The developmental view is central to the Western psychotherapeutic approach. It’s based on the idea that experiences we have as children, mostly in our family of origin, have a profound impact on the rest of our lives. In response to difficult experiences, we create strategies or behavioral patterns to help us deal with what we experience as threats to our emotional and sometimes even physical survival. What we first use for our survival, we later use as a generalized and familiar way of engaging in life.

These formulas or strategies are usually very intelligent and appropriate at the time they are created and are often of very real benefit to us. As a result, they tend to become habitual and then to persist long after they are needed. Because they are responses to disturbing and even dangerous realities, they are usually associated with quite a bit of anxiety. We avoid feeling this anxiety by pushing these strategies out of our awareness. They then continue to operate without our conscious participation, potentially for the rest of our lives, unless brought into awareness and challenged once we are adults.
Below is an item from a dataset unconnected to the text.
crystal & system & theory & remark & smallest bonded B–F distance [angstrom] & maximum bond distance r_max(B–F) [angstrom] & r(B_ads–O_surf) [angstrom] & vertical position with respect to the top non-H surface atom prior to adsorption [angstrom] \\
\hline
amorphous SiO2 with 4.1 OH groups/nm² & B atom (bonded to 3 F, and to O of the surface) of intact adsorbed BF3, coverage 0.69 per nm² & r²SCAN+rVV10 & one small patch, and a learned potential made the glass; the surface is metastable, as it has a lower form; at best metastable, as a reacted form is lower & 1.35 & 1.41 & 1.59 & 1.0 \\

Often in developmental work, the first step is to help clients see that the recurring patterns they’re experiencing are not caused by, or really about, current life circumstances or current relationships. Moreover, these strategies do not arise from pathology or bad intentions. Instead, they represent our young efforts to take the very best care of ourselves possible. Usually the issue with these strategies is that they are several decades out of date.

The ways in which our necessary childhood strategies become our unnecessary adult neuroses is a basic theme in Western developmental work. These strategies were usually worth the price tag when we were young, dependent, immature children in our families of origin. But as adults, the benefits we get are no longer worth the price we pay.